● **EXERCISE**
Return the lines exactly as they stand, from the first of the material through the line containing "A: The E_f is -0.6 eV atom⁻¹.".

──────────

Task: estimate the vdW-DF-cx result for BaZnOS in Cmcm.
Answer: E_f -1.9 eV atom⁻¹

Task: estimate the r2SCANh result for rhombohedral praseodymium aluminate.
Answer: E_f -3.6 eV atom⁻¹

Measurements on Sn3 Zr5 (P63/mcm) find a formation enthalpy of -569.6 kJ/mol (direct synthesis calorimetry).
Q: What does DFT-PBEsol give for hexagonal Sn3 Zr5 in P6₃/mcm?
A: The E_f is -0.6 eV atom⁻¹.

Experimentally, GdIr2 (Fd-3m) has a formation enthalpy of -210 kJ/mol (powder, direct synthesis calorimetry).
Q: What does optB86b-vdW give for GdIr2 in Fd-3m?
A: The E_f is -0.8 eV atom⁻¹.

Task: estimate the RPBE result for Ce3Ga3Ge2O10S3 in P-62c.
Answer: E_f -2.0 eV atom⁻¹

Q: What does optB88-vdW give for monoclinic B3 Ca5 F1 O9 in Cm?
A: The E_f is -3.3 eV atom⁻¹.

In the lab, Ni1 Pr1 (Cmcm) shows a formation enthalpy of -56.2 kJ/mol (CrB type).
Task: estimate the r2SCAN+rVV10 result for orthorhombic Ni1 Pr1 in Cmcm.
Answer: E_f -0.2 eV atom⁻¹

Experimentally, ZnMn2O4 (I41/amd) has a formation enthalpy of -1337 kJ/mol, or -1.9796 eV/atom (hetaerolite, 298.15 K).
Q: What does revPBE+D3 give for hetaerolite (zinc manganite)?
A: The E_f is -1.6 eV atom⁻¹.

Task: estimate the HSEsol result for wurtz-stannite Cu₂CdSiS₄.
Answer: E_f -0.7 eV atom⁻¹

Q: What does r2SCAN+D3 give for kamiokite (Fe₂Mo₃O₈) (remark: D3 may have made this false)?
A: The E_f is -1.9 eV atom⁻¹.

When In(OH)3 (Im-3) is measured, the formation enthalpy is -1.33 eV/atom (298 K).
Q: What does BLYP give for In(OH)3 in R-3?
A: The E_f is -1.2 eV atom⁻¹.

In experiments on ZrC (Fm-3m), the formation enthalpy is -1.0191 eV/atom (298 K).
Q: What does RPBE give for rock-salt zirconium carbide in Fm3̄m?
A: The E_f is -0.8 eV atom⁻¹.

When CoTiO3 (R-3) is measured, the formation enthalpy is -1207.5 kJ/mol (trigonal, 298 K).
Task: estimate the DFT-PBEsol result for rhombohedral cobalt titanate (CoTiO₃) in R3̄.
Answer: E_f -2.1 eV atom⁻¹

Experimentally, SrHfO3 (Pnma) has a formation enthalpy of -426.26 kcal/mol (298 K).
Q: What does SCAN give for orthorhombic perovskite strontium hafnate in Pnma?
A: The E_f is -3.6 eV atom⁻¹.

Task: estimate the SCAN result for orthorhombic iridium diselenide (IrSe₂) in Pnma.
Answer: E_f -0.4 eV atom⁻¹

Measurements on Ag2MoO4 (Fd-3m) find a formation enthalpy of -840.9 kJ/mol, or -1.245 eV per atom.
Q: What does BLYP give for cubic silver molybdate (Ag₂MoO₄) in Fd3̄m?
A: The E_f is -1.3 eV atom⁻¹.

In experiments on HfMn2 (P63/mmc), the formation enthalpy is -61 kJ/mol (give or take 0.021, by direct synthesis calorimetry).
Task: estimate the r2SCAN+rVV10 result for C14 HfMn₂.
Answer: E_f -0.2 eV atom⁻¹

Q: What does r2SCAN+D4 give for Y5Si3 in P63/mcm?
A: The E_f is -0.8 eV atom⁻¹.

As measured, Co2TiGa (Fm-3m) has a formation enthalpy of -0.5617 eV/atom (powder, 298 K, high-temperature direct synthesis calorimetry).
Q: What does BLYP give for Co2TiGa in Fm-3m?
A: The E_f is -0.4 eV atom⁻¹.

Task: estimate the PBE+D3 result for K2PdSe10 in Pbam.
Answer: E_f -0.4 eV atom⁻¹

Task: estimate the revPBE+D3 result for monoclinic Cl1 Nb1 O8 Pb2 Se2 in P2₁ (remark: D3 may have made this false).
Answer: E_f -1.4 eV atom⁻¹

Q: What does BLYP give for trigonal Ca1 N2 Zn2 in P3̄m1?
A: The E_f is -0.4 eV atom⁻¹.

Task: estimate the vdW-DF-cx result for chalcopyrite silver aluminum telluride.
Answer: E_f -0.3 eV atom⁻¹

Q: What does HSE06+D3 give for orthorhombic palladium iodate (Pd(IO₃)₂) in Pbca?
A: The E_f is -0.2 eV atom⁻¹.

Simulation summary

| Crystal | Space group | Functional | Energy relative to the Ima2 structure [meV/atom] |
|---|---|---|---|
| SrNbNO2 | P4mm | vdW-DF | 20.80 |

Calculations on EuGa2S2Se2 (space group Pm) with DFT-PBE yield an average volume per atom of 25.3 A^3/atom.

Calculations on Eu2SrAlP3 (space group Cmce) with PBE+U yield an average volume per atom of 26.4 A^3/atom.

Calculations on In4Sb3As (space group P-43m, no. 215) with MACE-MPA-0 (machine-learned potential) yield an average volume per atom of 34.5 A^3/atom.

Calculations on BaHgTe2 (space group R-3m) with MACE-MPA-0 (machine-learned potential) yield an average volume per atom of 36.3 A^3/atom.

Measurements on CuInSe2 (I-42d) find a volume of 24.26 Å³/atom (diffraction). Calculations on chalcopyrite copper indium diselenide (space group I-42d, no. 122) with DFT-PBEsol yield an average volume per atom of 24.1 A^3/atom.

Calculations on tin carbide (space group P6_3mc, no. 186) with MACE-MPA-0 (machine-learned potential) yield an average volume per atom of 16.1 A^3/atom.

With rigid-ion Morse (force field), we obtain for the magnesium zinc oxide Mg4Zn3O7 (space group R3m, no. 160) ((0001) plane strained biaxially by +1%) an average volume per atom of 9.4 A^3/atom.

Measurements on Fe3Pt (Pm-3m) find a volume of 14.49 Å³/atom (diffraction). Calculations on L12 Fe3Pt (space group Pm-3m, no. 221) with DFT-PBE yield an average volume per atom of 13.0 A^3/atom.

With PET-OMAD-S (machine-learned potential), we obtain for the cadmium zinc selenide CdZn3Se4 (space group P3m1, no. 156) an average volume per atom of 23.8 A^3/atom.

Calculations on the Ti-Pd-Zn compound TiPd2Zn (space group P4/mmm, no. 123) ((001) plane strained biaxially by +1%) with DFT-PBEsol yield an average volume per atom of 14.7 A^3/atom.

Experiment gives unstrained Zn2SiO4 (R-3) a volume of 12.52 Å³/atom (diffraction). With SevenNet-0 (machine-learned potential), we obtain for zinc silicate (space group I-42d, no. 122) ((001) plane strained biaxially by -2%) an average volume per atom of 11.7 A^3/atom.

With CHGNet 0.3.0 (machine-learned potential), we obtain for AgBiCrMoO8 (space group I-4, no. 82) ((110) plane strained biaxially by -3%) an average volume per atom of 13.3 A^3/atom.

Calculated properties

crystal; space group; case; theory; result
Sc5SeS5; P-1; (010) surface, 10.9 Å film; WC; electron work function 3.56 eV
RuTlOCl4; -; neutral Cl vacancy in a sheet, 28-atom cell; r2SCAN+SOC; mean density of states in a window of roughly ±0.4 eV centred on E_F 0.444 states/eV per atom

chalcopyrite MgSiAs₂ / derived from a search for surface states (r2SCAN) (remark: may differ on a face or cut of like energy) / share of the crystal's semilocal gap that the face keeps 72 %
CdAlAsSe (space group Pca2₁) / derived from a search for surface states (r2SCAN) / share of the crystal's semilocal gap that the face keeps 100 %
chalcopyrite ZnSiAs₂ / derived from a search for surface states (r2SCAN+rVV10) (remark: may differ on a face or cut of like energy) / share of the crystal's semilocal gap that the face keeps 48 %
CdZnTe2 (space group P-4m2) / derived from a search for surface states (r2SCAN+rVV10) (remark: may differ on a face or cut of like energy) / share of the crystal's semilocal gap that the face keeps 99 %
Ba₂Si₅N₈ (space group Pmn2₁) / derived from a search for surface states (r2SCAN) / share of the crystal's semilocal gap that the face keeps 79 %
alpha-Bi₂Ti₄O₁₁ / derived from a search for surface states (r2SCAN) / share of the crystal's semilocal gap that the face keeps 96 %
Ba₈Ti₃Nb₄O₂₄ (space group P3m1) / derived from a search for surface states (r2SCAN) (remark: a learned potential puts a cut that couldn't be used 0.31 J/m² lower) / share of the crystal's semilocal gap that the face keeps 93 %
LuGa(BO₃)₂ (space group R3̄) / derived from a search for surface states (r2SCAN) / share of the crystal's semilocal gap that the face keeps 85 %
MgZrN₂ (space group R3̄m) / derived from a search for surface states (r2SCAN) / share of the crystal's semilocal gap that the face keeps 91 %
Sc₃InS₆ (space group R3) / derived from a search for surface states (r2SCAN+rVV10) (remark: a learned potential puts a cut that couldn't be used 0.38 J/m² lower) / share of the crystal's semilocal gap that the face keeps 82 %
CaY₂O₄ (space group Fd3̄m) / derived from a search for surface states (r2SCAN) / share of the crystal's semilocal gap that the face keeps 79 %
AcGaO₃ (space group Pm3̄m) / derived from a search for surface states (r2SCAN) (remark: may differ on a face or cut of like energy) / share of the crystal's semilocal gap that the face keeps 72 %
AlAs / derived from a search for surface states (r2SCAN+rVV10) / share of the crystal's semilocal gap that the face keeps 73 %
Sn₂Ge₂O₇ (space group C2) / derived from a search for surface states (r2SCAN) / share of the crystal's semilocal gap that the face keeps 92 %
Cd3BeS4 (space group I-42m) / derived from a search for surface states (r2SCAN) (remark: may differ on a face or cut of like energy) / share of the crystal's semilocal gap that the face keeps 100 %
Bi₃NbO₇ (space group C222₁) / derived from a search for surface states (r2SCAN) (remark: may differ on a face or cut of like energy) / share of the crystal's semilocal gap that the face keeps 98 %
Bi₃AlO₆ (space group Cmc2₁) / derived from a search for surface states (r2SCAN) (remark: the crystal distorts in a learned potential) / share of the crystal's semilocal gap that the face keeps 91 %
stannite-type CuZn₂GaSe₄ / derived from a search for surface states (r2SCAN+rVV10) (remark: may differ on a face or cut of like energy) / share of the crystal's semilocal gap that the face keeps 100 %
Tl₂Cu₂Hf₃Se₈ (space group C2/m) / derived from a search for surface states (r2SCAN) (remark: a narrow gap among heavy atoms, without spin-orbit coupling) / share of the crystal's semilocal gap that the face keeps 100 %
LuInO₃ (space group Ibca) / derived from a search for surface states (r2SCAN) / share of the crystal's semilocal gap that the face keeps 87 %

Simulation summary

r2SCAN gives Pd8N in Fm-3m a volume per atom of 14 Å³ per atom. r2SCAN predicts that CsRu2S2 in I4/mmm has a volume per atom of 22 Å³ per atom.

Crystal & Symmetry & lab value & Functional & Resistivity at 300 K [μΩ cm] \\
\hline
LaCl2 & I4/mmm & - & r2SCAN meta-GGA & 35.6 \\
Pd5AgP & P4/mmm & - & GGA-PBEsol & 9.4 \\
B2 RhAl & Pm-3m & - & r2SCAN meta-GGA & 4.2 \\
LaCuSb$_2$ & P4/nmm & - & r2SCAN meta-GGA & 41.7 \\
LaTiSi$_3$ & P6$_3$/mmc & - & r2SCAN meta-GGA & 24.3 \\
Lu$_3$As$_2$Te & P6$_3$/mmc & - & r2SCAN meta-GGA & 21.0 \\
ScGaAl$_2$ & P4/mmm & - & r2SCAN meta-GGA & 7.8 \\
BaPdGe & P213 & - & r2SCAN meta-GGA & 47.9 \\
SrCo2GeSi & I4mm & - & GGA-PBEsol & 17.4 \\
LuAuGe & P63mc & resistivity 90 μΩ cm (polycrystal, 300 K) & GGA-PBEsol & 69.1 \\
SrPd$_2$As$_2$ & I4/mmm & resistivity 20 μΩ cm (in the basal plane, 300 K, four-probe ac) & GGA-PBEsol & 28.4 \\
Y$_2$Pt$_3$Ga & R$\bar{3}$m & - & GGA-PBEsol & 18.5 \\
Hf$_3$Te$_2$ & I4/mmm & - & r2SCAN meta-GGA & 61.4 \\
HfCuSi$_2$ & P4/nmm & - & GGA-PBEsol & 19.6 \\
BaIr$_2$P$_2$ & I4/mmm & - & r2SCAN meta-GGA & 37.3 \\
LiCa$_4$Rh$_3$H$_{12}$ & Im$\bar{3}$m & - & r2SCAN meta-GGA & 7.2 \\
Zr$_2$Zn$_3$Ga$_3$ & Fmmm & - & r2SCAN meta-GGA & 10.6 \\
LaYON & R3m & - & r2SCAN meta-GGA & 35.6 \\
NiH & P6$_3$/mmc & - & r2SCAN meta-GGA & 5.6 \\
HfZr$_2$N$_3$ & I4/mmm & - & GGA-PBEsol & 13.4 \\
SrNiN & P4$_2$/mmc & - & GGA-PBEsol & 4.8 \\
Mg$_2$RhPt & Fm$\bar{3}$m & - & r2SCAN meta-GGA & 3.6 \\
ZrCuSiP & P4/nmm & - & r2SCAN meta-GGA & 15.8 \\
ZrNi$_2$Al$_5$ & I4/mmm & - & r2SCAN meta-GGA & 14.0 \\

──────────

● **WRITTEN SOLUTION**
Task: estimate the vdW-DF-cx result for BaZnOS in Cmcm.
Answer: E_f -1.9 eV atom⁻¹

Task: estimate the r2SCANh result for rhombohedral praseodymium aluminate.
Answer: E_f -3.6 eV atom⁻¹

Measurements on Sn3 Zr5 (P63/mcm) find a formation enthalpy of -569.6 kJ/mol (direct synthesis calorimetry).
Q: What does DFT-PBEsol give for hexagonal Sn3 Zr5 in P6₃/mcm?
A: The E_f is -0.6 eV atom⁻¹.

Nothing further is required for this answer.